Exercise: Take the material below and reproduce, word for word, only the lines from the line with "## ordered ZrS0.25Te1.75 (P3m1, trigonal)" through the line with "platinum bismuth selenide".

BEGIN

According to HSE06 hybrid DFT, a (110)-oriented triclinic As2BaSe6Te2 surface [P-1, #2] (thickness t = 8.6 Å) has an E_vac − E_VBM of 5.31 eV.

First-principles data

SnGeO4 [I-4m2], (100) surface, 3.9 Å film by r2SCAN meta-GGA => IP 7.98 eV
β-Nb<sub>2</sub>N [#162] by DFT-LDA => E<sub>form</sub> -1.23 eV atom⁻¹; vs experiment: formation enthalpy = -255.6 kJ/mol, or -0.8832 eV/atom (298.15 K, combustion bomb calorimetry)
Si<sub>3</sub>H, two-dimensional structure by DFT (PBE) => CBM depth below vacuum 3.78 eV
monoclinic GaAl<sub>3</sub>PSb<sub>2</sub>As [#6], Te<sub>Sb</sub> (next to 4 Al), 1-in-8 replacement by r2SCAN meta-GGA (remark: doubtful) => energy of substitution 0.39 eV
monoclinic Li<sub>3</sub>Al<sub>2</sub>GaO<sub>6</sub> (lithium aluminum gallium oxide) [#12] by DFT (PBE) => E<sub>form</sub> -2.44 eV atom⁻¹
rhombohedral NiSnBr<sub>6</sub> (nickel tin bromide) [#146] by rev-vdW-DF2 => magnetic moment per atom 0.25 μB per atom
ScGaAl2O6 [R3], neutral Al interstitial, 40-atom cell by RPBE => calculated widest DOS gap near the Fermi level E<sub>F</sub> 2.747 eV, calculated electronic gap between occupied and empty levels 0.000 eV
orthorhombic InAl<sub>2</sub>Sb<sub>3</sub> (indium aluminum antimonide) [#44], (100) facet, d<sub>slab</sub> = 6.7 Å by DFT (PBEsol) => E<sub>vac</sub> − E<sub>F</sub> 4.85 eV
W2V2S5Te3 [Cm], neutral V vacancy (site 2 of 2), 24-atom cell by PBE+D3(BJ) => near-Fermi-level density of states (DOS, window half-width ≈ 0.4 eV) 0.517 states/eV per atom
monoclinic Bi<sub>3</sub>SbTe<sub>6</sub> [#8], two-dimensional structure, 1-layer slab by PBE+D3 => CBM depth below vacuum 4.25 eV
CrB-type CaSi [#63], (001) facet, d<sub>slab</sub> = 5.8 Å by DFT (PBE) => E<sub>vac</sub> − E<sub>F</sub> 3.12 eV
Ge3Si [R3m], (11-20) surface, 9.9 Å film, hydrogen-capped by r2SCAN meta-GGA => centre-to-centre vertical distance between the film's highest and lowest atoms other than hydrogen 7.938 Å, d<sub>min</sub> (non-H atoms only) 2.384 Å
hexagonal H<sub>4</sub>PF [#186] by HSE06@PBE => calculated E<sub>g</sub> 6.26 eV
MoSeTe [P-6m2], Bi substituting for Te, 1 in 8 by rev-vdW-DF2 => calculated electronic gap between occupied and empty levels 0.000 eV
monoclinic SnHf<sub>2</sub>GeO<sub>8</sub> [#3] by r2SCAN meta-GGA => E<sub>form</sub> -2.85 eV atom⁻¹
trigonal GeSi<sub>3</sub> [#156] by DFT (PBEsol) => lattice constant a 3.865 Å, cell length c 25.50 Å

InGaZnO4 (P2/m), zinc vacancy defect next to a zinc vacancy defect, Ga and Zn ordered in rows, charge -1, spin 1/2, about C1 symmetry, nucleus: Ga with 4 O at 1.83 to 1.88 Å, 3.96 Å from the atom with the most spin | hybrid DFT (HSE06) | nuclear quadrupole coupling constant (NQCC) of gallium-69: -24.4 MHz | ηQ: 0.59 | spin-up minus spin-down electron count in the atom's Voronoi cell: 0.000 electrons
ordered Hf0.5Zr0.5O2 (Pc), gallium on the hafnium site, polar orthorhombic phase, Hf and Zr in alternate (001) planes, charge -2, spin 1/2, about C1 symmetry, nucleus: Ga with 3 O at 1.96 to 2.12 Å, part of the defect and with the most spin | PBEsol on HSE06 geometries (remark: this charge is never the stable one) | nuclear quadrupole coupling constant (NQCC) of gallium-69: 16.0 MHz | spin-up minus spin-down electron count in the atom's Voronoi cell: 0.421 electrons
GaN, arsenic on the nitrogen site, charge +1, spin 1/2, about C1 symmetry, nucleus: Ga with 3 N at 1.90 to 1.91 Å and 1 As at 2.36 Å, 2.36 Å from the atom with the most spin | PBEsol on HSE06 geometries | nuclear quadrupole coupling constant (NQCC) of gallium-69: 38.7 MHz | spin-up minus spin-down electron count in the atom's Voronoi cell: 0.053 electrons
beta-Ga2O3 (C2/m), oxygen self-interstitial next to an oxygen self-interstitial, charge +1, spin 1/2, about C1 symmetry, nucleus: Ga with 6 O at 1.92 to 2.08 Å, 2.94 Å from the atom with the most spin | r²SCAN on HSE06 geometries (remark: this charge is never the stable one) | nuclear quadrupole coupling constant (NQCC) of gallium-69: -12.1 MHz | spin-up minus spin-down electron count in the atom's Voronoi cell: -0.003 electrons
rutile TiO2 (P42/mnm), gallium on the titanium site, charge 0, spin 1/2, about C1 symmetry, nucleus: Ga with 6 O at 1.93 to 2.04 Å, part of the defect, 2.04 Å from the atom with the most spin | DD-PBE0 on HSE06 geometries | nuclear quadrupole coupling constant (NQCC) of gallium-69: -8.18 MHz | spin-up minus spin-down electron count in the atom's Voronoi cell: -0.006 electrons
Computed values

We ran PBE on zinc-blende CdSe (F-43m) and found that its B0 is 46 GPa. In experiments on CdSe (P63mc), the bulk modulus is 53.2 GPa (ultrasonics).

First-principles data

## Ga2SiTe (I-42d, tetragonal), ε_[001] = +1%, uniaxial
mTASK results
calculated VBM–CBM gap: 1.64 eV

## ordered ZrS0.25Te1.75 (P3m1, trigonal)
DFT-HSE06 results
calculated VBM–CBM gap: 0.00 eV

## HfInTe2 (R-3m, rhombohedral), constrained to the HfInSe2 lattice
DFT-HSE06 results
calculated VBM–CBM gap: 0.00 eV

## ordered In0.5Ga0.25Al0.25P0.75Sb0.25 (Cm, monoclinic), ε_biax = +2% in the (001) plane
DFT-HSE06 results
calculated VBM–CBM gap: 0.96 eV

Computed values

Crystal; Symmetry; System; Theory; Computed band gap [eV]; experimental value
platinum bismuth selenide (PtBiSe); P213; (001) facet, 9.7 Å thick film; MS-PBEl; 0.0; bulk PtBiSe (pyrite type): band gap = 0 eV (a metal, no gap)
Ra2GeO4; I4/mmm; -; PBEsol; 2.1; -
rubidium lithium aluminum fluoride (Rb2LiAlF6); P-3m1; (11-20) facet, 8.8 Å thick film; sX-LDA; 7.8; -
SrAuZn2Sn intermetallic; I4mm; (100) facet, 8.9 Å thick film; HSE06; 0.0; -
{"formula": "Ti2Co2Sn", "sg": "R-3m", "xc": "DFT (r2SCAN)", "remark": "metallic, and in good metals electrons carry most of the heat", "bulk-to-shear modulus ratio": 1.81, "longitudinal wave speed c_L [km/s]": 5.59, "v_t [km/s]": 3.15, "v_m [km/s]": 3.51, "Debye temperature T_D [K]": 428, "κ_L,min [W/mK]": 1.1}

crystal & space group & theory & remark & surface energy γ [J/m²] \\
\hline
As$_{26}$CsLa$_{27}$(1 1 0) & Pm$\bar{3}$m, cubic & r2SCAN+rVV10 & perhaps lowered by a distortion & 0.83 \\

Calculated properties

## RhCo (No. 166), at p = 8 GPa
GGA-PBEsol results
volume change: -3.292 %

## ordered AlSe0.5S0.5 (No. 8)
HSE06@PBE results
computed direct band gap: 2.368 eV

## Li6Hf2S7 (C2/c)
SevenNet-0 (machine-learned potential) results
average volume per atom: 18.5 A^3/atom

## Ca2ZrSnO6 (P4/mmm)
rigid-ion Morse (force field) results
remark: without LO-TO splitting
ω_max(Γ): 985 cm^-1

## GaAlO3 (No. 161), uniaxial [0001] strain of -1.5%
GGA-PBEsol results
unit-cell parameter a: 4.906 Å
c lattice constant: 13.01 Å
theoretical density: 5.319 g/cm3
average nearest-neighbour interatomic distance: 1.882 Å
minimum first-shell distance around Ga: 1.913 Å
distance from Ga to its farthest first-shell neighbor: 2.092 Å

## RuVO4 (Cmmm), at 5 GPa
GGA-PBEsol results
electronic density of states near the Fermi level (within about 0.2 eV): 0.581 states/eV per atom

## Na2YAuCl6 (No. 225), at p = 6 GPa
WC results
reciprocal of the direction-averaged inverse hole effective mass: 0.631 mₑ

## Na2CO3 (P63/mmc), +1.5% biaxial strain in the (0001) plane
PET-OMAD-S (machine-learned potential) results
average volume per atom: 12.5 A^3/atom
lab value: unstrained Na2CO3 (C2/m): volume 11.56 Å³/atom (295 K, diffraction)

## delafossite CuYO2 (No. 166)
GGA-PBE results
computed band gap Eg: 2.69 eV
lab value: CuYO2 (phase not stated): optical gap 3.5 eV

## Nb2S5 (No. 59)
RPBE results
remark: doubtful: it includes the strain energy of another functional's geometry
ΔE relative to I4/mmm: -75.94 meV atom⁻¹

## BaSnZr2O6 (No. 25)
GGA-PBEsol results
remark: doubtful
reciprocal of the direction-averaged inverse hole effective mass: 2.286 mₑ

## SnPbSi6 (No. 111), lattice parameters set to SnGeSi6 values
GGA-PBE results
average nearest-neighbour interatomic distance: 2.399 Å
⟨d⟩ from the Pb site to its 4 NNs: 2.568 Å

## rock-salt CsBr (No. 225), -1.5% (001) biaxial strain
PBE+D4 results
lowest optical phonon frequency at Γ (imaginary shown as negative): 67.08 cm^-1

## cubic perovskite BaTiO3, uniaxial [110] strain of -0.5%
GLLB-SC results
effective mass of electrons: 0.77 mₑ
lab value: unstrained BaTiO3 (P4mm): electron mass 6.5 m_e

## GeSi2 (P-3m1), -2% biaxial strain in the (0001) plane
SevenNet-0 (machine-learned potential) results
average volume per atom: 20.8 A^3/atom

## HfWTi3C5 (No. 160), -1.5% biaxial strain in (0001), no Poisson relaxation
GGA-PBEsol results
electronic density of states near the Fermi level (within about 0.2 eV): 0.218 states/eV per atom
energy difference ΔE with respect to the unstrained lattice: 10.56 meV atom⁻¹
average in-plane normal stress (+ tensile, − compressive): -11.20 GPa

## Mn2CoNiSb2 (No. 160)
MACE-MPA-0 (machine-learned potential) results
modulus of rigidity (Hill average): 61.74 GPa
polycrystalline Young's modulus (Hill): 155.8 GPa
c11: 194.8 GPa
c12: 69.24 GPa
c13: 64.22 GPa
c33: 197.1 GPa

## CaPbHf2O6 (No. 123)
TPSS results
remark: doubtful: it includes the strain energy of another functional's geometry
formation energy from the elements: -2.96 eV per atom

## Cd2HgTe3 (No. 119)
Stillinger-Weber (force field) results
bulk modulus B: 43 GPa

## MgZn2O3 (P3m1), P3m1 order with 17% unlike pairs
HSE06@PBE results
computed direct band gap: 2.888 eV
lab value: MgZn2O3 (alloy, P63mc): band gap 3.99 eV (film, optical transmission)

## TiGeSi2N4O2 (No. 1), uniaxial [010] strain of +2%
GLLB-SC results
reciprocal of the direction-averaged inverse hole effective mass: 2.920 mₑ

## BaPbTi2O6 (No. 123)
optB88-vdW results
average volume per atom: 12.7 A^3/atom

## MgLaYO4 (No. 107)
LDA (VWN) results
effective mass of electrons: 0.54 mₑ

## ZnCdCu2F8 (Cccm)
PBE+U results
remark: doubtful: it includes the strain energy of another functional's geometry
relative energy vs. I422 ordering: -2.685 meV atom⁻¹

Calculated properties

In experiments on Ga2O3 (C2/m), the volume is 10.44 Å³/atom (273 K, diffraction). Ga2O3 (space group Pbcn) was studied in GGA-PBEsol, where its volume equals 9.4 Å³/atom.
In the lab, CaCl2 (phase not stated) shows a refractive index of 1.52 (orthorhombic). Within GGA-PBEsol, cotunnite-type CaCl2 is found to have a mean electronic relative permittivity of 3.514 and a long-wavelength refractive index (mean over directions) of 1.875.
Cd2YSi2 (space group I4/mmm) was studied in r²SCAN, where its resistivity times mean free path, ρλ (along c) equals 11.18 10⁻¹⁶ Ω m².
Within GGA-PBEsol, Al4AsSb3 (space group P3m1) (remark: doubtful: the gap is so narrow that the bands may be inverted) is found to have a hole mass (harmonic mean over directions) of 0.206 m_e.
Within PET-OMAD-S (machine-learned potential), O8Si3Sn (space group C2/m, monoclinic) is found to have a volume of 8.8 Å³/atom.
As measured, BeTe (F-43m) has a band gap of 2.8 eV. wurtzite BeTe was studied in HSE, where its theoretical band gap equals 2.90 eV.
Within r²SCAN, HfNbNi (space group Ima2, orthorhombic) is found to have a phonon-limited resistivity at 300 K of 63.9 μΩ cm.
In the lab, ZrNi2Ga (Fm-3m) shows a band gap of 0 eV (a metal, no gap). Within HISS+SOC, Heusler ZrNi2Ga (space group Fm-3m) is found to have a theoretical band gap of 0.00 eV.
GeSi5 (space group Imm2, orthorhombic) (-0.75% uniaxial strain along [010]) was studied in r²SCAN (remark: without LO-TO splitting), where its top optical phonon equals 513 cm-1.
Cd2S2SnTe (space group P3m1, trigonal) was studied in r²SCAN, where its lowest optical phonon at the zone centre (negative if imaginary) equals 42.17 cm⁻¹.
Within SevenNet-l3i5 (machine-learned potential), Mg3Ti2 (space group R-3m, rhombohedral) (on the lattice of Mg3Hf2) is found to have a lowest optical phonon at the zone centre (negative if imaginary) of 50.99 cm⁻¹.
Ge4MoTi (space group C2/m, monoclinic) (on the lattice of VMoGe4) was studied in HSE, where its theoretical band gap equals 0.00 eV.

Simulation summary

## Pt2Zn (space group P63/mmc)
r²SCAN results
cell volume per atom: 14.8 Å3/atom

## Ge5STe4 (space group C2/m)
PET-MAD-S 1.6 (machine-learned potential) results
cell volume per atom: 25.3 Å3/atom

## Mn4Fe2GeSi (space group P-4m2)
MACE-MPA-0 (machine-learned potential) results
cell volume per atom: 11.3 Å3/atom

## MnGaAl3 (space group Imma), spins ferromagnetic
r²SCAN results
remark: doubtful
cell volume per atom: 15.7 Å3/atom

## Y2Ag2Ga3 (space group C2/m)
HSE06 results
cell volume per atom: 20.4 Å3/atom

## C6H3Cl3 (space group C2/c), at 1 GPa
rVV10 results
cell volume per atom: 13.2 Å3/atom

## IrRu7 (space group Fm-3m)
PBEsol results
cell volume per atom: 13.4 Å3/atom

## Ag2Cr2SnS6 (space group C2/c)
r²SCAN results
cell volume per atom: 22.2 Å3/atom

## Ru4NiCu3Al8 (space group Amm2), +0.5% biaxial strain in the (010) plane
r²SCAN results
cell volume per atom: 13.1 Å3/atom

## Ir3Si (space group I4/mcm)
PBEsol results
cell volume per atom: 13.6 Å3/atom

## Ta2IrAl5 (space group C2/m)
PET-OMat-S (machine-learned potential) results
cell volume per atom: 16.1 Å3/atom

## PbTaNbV2O11 (space group R3m)
r²SCAN results
cell volume per atom: 15.2 Å3/atom

## Ni2Cu4Al9 (space group P-3m1), at 10 GPa
MS-PBEl results
cell volume per atom: 13.3 Å3/atom

## Co5NiCu4 (space group P3m1)
r²SCAN results
cell volume per atom: 11.1 Å3/atom

## Zr3TiNb2Ge4 (space group Amm2)
r²SCAN+rVV10 results
cell volume per atom: 17.8 Å3/atom

## TaPt2Ni (space group I4/mmm)
r²SCAN-L results
cell volume per atom: 14.7 Å3/atom

## Al3S4 (space group Fd-3m)
LDA results
cell volume per atom: 17.5 Å3/atom

## SnAg3Au3In5 (space group P3m1)
N12 results
cell volume per atom: 22.6 Å3/atom

## C5FeO5 (space group C2/c), -2% biaxial strain in the (001) plane
rVV10 results
cell volume per atom: 14.8 Å3/atom
expt.: unstrained C5FeO5 (C2/c): volume = 16.01 Å³/atom (diffraction)

## TcPdO4 (space group P21/c)
MACE-MPA-0 (machine-learned potential) results
cell volume per atom: 11.5 Å3/atom

## Cu2SiS3 (space group Cm)
PET-MAD-S 1.6 (machine-learned potential) results
cell volume per atom: 17.6 Å3/atom

## Sn2Ge5Se7 (space group R-3m), +3% biaxial strain in the (0001) plane
PBEsol results
cell volume per atom: 23.5 Å3/atom

## CaLaGaSi (space group Amm2)
HSE06 results
cell volume per atom: 26.1 Å3/atom

## NaLuSe2 (space group R-3m)
r²SCAN results
cell volume per atom: 24.5 Å3/atom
Crystal	Symmetry	System	Functional	Remark	Highest optical phonon frequency at Γ [cm^-1]	experiment
cubic barium fluoride	Fm-3m, #225	initial structure: fluorite	PET-OMAD-S (machine-learned potential)	without LO-TO splitting	236	highest zone-centre phonon = 240.9 cm⁻¹ (fluorite, single crystal, 300 K, Raman spectroscopy)
orthorhombic Hg4CdSe2Te3	Imm2, #44	-	PET-OMat-S (machine-learned potential)	without LO-TO splitting	155	-
monoclinic CdSnS2	C2/m, #12	-	CHGNet 0.3.0 (machine-learned potential)	without LO-TO splitting	205	-
cubic Gd3ScO	Pm-3m, #221	-	r2SCAN meta-GGA	not the ground state; without LO-TO splitting	264	-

END

Task solution:
## ordered ZrS0.25Te1.75 (P3m1, trigonal)
DFT-HSE06 results
calculated VBM–CBM gap: 0.00 eV

## HfInTe2 (R-3m, rhombohedral), constrained to the HfInSe2 lattice
DFT-HSE06 results
calculated VBM–CBM gap: 0.00 eV

## ordered In0.5Ga0.25Al0.25P0.75Sb0.25 (Cm, monoclinic), ε_biax = +2% in the (001) plane
DFT-HSE06 results
calculated VBM–CBM gap: 0.96 eV

Computed values

Crystal; Symmetry; System; Theory; Computed band gap [eV]; experimental value
platinum bismuth selenide (PtBiSe); P213; (001) facet, 9.7 Å thick film; MS-PBEl; 0.0; bulk PtBiSe (pyrite type): band gap = 0 eV (a metal, no gap)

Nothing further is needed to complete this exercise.